Search code examples
c++stringunicodeunicode-string

std::string conversion to char32_t (unicode characters)


I need to read a file using fstream in C++ that has ASCII as well as Unicode characters using the getline function.
But the function uses only std::string and these simple strings' characters can not be converted into char32_t so that I can compare them with Unicode characters. So please could any one give any fix.


Solution

  • char32_t corresponds to UTF-32 encoding, which is almost never used (and often poorly supported). Are you sure that your file is encoded in UTF-32?

    If you are sure, then you need to use std::u32string to store your string. For reading, you can use std::basic_stringstream<char32_t> for instance. However, please note that these types are generally poorly supported.

    Unicode is generally encoded using:

    • UTF-8 in text files (and web pages, etc...)

    • A platform-specific 16-bit or 32-bit encoding in programs, using type wchar_t

    So generally, universally encoded files are in UTF-8. They use a variable number of bytes for encoding characters, from 1(ASCII characters) to 4. This means you cannot directly test the individual chars using a std::string

    For this, you need to convert the UTF-8 string to wchar_t string, stored in a std::wstring.

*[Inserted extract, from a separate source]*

Computed values

SCAN+rVV10 gives alpha-MoNiO4 (remark: doubtful: it includes the strain energy of another functional's geometry) an E_form of -1.96 eV per atom. Experimentally, it has a formation enthalpy of -251.3 kcal/mol (298 K). PET-OMat-S (machine-learned potential) gives Fe4Co3Pd (space group I41/amd) an E_form of 0.01 eV per atom. DFT-HSE06 predicts that ZrTi2VN4 (space group R-3m) (remark: doubtful: it includes the strain energy of another functional's geometry) has an E_form of -1.58 eV per atom. AM05 gives monoclinic yttrium cobalt telluride (Y3CoTe) (space group P2_1/m) (remark: doubtful: it includes the strain energy of another functional's geometry) an E_form of -0.64 eV per atom. DFT-r2SCAN predicts that orthorhombic strontium calcium copper nitride (SrCaCuN) (space group Cmcm) has an E_form of -0.50 eV per atom. DFT-PBEsol predicts that monoclinic Hg3Cd3SeTe5 (space group Cm) has an E_form of -0.27 eV per atom. MACE-MPA-0 (machine-learned potential) predicts that tetragonal V-Sn compound V2Sn (space group I4/mmm) has an E_form of -0.06 eV per atom. AM05 predicts that monoclinic lithium copper oxide (Li3Cu2O4) (space group C2/m) (remark: doubtful) has an E_form of -1.30 eV per atom. WC predicts that W2MoCrN4 (space group P-6m2) (remark: doubtful: it includes the strain energy of another functional's geometry) has an E_form of -0.68 eV per atom. DFT-PBEsol predicts that BiSbSi2O7 (space group C2) has an E_form of -2.15 eV per atom. r2SCAN+D3(BJ) gives RbScO2 (space group I-42d) an E_form of -2.96 eV per atom. DFT-HSE06 predicts that tetragonal Cu-Ni-In-Sn compound Cu8Ni4InSn3 (space group I4mm) (remark: doubtful: it relaxed to a cell whose proportions differ from the given one's by over 8%) has an E_form of -0.10 eV per atom. BEEF-vdW predicts that La3ZnCd2Ga9 (space group F222) has an E_form of -0.45 eV per atom. MACE-MPA-0 (machine-learned potential) predicts that MgHg2STeSe (space group Cm) has an E_form of -0.51 eV per atom. r2SCAN+D3(BJ)-ATM predicts that LaBiO4 (space group C2/c) has an E_form of -2.19 eV per atom. SCAN gives trigonal Pd-Sn-Pb compound Pd9Sn2Pb (space group P-3m1) (remark: doubtful: it includes the strain energy of another functional's geometry) an E_form of -0.43 eV per atom. rev-vdW-DF2 gives HfTeSCl2 (space group Cm) an E_form of -1.36 eV per atom. DFT-PBEsol gives monoclinic HgMg3SSe3 (space group Pm) an E_form of -0.99 eV per atom. OFR2 gives Co4CuSe8 (space group F-43m) (remark: doubtful: it includes the strain energy of another functional's geometry) an E_form of -0.38 eV per atom. MACE-MPA-0 (machine-learned potential) gives SrPd5Bi2 (space group Immm) an E_form of -0.40 eV per atom. DFT-r2SCAN gives orthorhombic vanadium chromium carbide (V2CrC2) (space group Cmc2_1) an E_form of -0.40 eV per atom. PET-MAD-S 1.6 (machine-learned potential) predicts that trigonal Ti-Ta-Mo compound TiTa2Mo6 (space group P-31m) has an E_form of -0.13 eV per atom. PET-OMat-S (machine-learned potential) predicts that tetragonal Rh-Pd compound Rh8Pd (space group I4/mmm) has an E_form of 0.03 eV per atom. DFT-r2SCAN predicts that orthorhombic lanthanum cobalt bismuth antimonide (La4CoBiSb) (space group Amm2) has an E_form of -0.77 eV per atom.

    For this, use a converter defined like this:

    std::wstring_convert<std::codecvt_utf8<wchar_t> > converter;
    

    And convert like that:

    std::wstring unicodeString = converter.from_bytes(utf8String);
    

    You can then access the individual unicode characters. Don't forget to put a "L" before each string literals, to make it a unicode string literal. For instance:

    if(unicodeString[i]==L'仮')
    {
        info("this is some japanese character");
    }